On yesterday’s Morning Joe show, the NYT’s star op-ed writer and Obama devotee Bob Herbert showed just how far off the deep end he has gone – to the point where all perspective and clear-headedness is gone. Now we normally would want perspective and clear-headedness from a major national columnist, but the NYT is going to ask itself: Is he us or is he bonkers? (I think the answer is “us.”)

Here’s the passage:

You guys have seen the ad a number of times I am sure, and I know you have it here in-house. First thing you see are a couple images of Britney Spears and Paris Hilton, right? [Wrong - Obama comes up first.] And we see an image of Barack Obama right after that. It comes quickly, right at the beginning of the ad, right?

Do you remember any other startling images right there at the beginning?

All right. There is an image right there at the very beginning of the Leaning Tower of Pisa and there is an image of the Washington Monument.

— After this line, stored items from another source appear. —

Calculated properties

crystal	space group	system	functional	remark	result	measured
YAg5	C2/m, No. 12	-	r2SCAN	-	formation energy -0.11 eV per atom	-
Hf3Sn5C4S2O2	Pm	-	MACE-MPA-0 (machine-learned potential)	doubtful: it relaxed to a cell whose proportions differ from the given one's by over 8%	formation energy -0.43 eV per atom	-
NiSbSn	R-3m, No. 166	-1.5% biaxial strain in (0001), no Poisson relaxation	rMS-RPBEl	-	density of states within about 0.2 eV of the Fermi level 0.502 states/eV per atom	-
TiCu4	I4/m	+3% biaxial strain in the (001) plane	BLYP	-	density of states within about 0.2 eV of the Fermi level 0.507 states/eV per atom	-
Ca2Ti2As2OCl2	I4/mmm	-1.5% biaxial strain in the (001) plane	r2SCAN	-	computed band gap 0.00 eV	-
YW4Cu3O12	Im-3, No. 204	-	PBEsol	-	Poisson's ratio (Hill average) 0.414	-
V2CrRh9	P4/mmm, No. 123	keeping the V2CrCo9 lattice	r2SCAN	-	magnetic moment 0.11 μB per atom	-
CaSn2O5	C2/c, No. 15	-	PBEsol+D3	-	volume 13.9 Å³ per atom	-
CsTiS2	R3m	-	MACE-MPA-0 (machine-learned potential)	-	elastic constant C44 28.40 GPa; Poisson's ratio (Hill average) 0.271; longitudinal speed of sound in a polycrystal 4.440 km/s; transverse speed of sound in a polycrystal 2.488 km/s; elastic Debye temperature 285.3 K	-
Nb2MoAl12	Cm, No. 8	uniaxial [010] strain of -1%	PBEsol	-	density of states within about 0.4 eV of the Fermi level 0.462 states/eV per atom; energy relative to the unstrained cell 1.061 meV/atom; uniaxial stress, positive in tension -1.887 GPa	-
Y2Cr2C3	C2/m, No. 12	biaxially strained by +1% in the (001) plane	r2SCAN	-	density of states within about 0.2 eV of the Fermi level 0.640 states/eV per atom; energy relative to the unstrained cell 2.299 meV/atom; mean in-plane stress, positive in tension 2.631 GPa	-
Ta2Nb2VC5	R3m	-0.75% biaxial strain in the (0001) plane	r2SCAN	-	lattice constant a 3.109 Å; lattice constant c 38.27 Å; density 10.24 g/cm³; mean distance to the nearest neighbour 2.187 Å; shortest distance from Nb to its first shell of neighbours 2.208 Å; longest distance from Nb to its first shell of neighbours 2.241 Å	-
Hf3VO8	Pm	-	PET-OMat-S (machine-learned potential)	doubtful; without LO-TO splitting	highest zone-center phonon 958 cm⁻¹	-
inverse perovskite Sc3InN	-	uniaxial [001] strain of +1.5%	PBEsol	-	volume 17.4 Å³ per atom	unstrained Sc3InN (Pm-3m): volume = 17.60 Å³/atom (diffraction)
Mg3Cd2HgSe6	P3m1	-	SG4	-	volume 27.3 Å³ per atom	-
LaYSbAs	R3m, No. 160	-	PBEsol	-	formation energy -1.38 eV per atom	-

You look at the beginning of that ad again, and you tell me why those two phallic symbols are placed right there – POW! – right at the beginning of that ad. I really wish someone would answer the question, I think it’s really important. Why are these two phallic symbols in this ad run against Barack Obama, right after we see the images of Britney Spears and Paris Hilton?

See the whole clip here.

The images, of course, are of the the Victory Column in Berlin’s Tiergarten Park, which dominated the background of the Obama rally.

Whoa! Wait a minute! Is that a white chick on top of that phallic symbol? Stop the presses!!!

Either Herbert is blinded by GOP-hatred and Obama-love and is interjecting symbolism without rhyme or reason, or he spent no time watching the ad he has campaigned written so passionately about. Neither alternative is satisfactory for the writer of a prominent national column … at least it hasn’t been since the death of Hunter Thompson. Columnists like Herbert are supposed to be more studied and careful, heck, more rational and less prone to hallucinations than this.

The NYT and Herbert have a real problem on their hands. Will they even acknowledge this farcical yet insightful error? Will there be a terse correction or a Herbert column in which he attempts to explain or justify this truly condemning error? Will the thing pass as if it never was said?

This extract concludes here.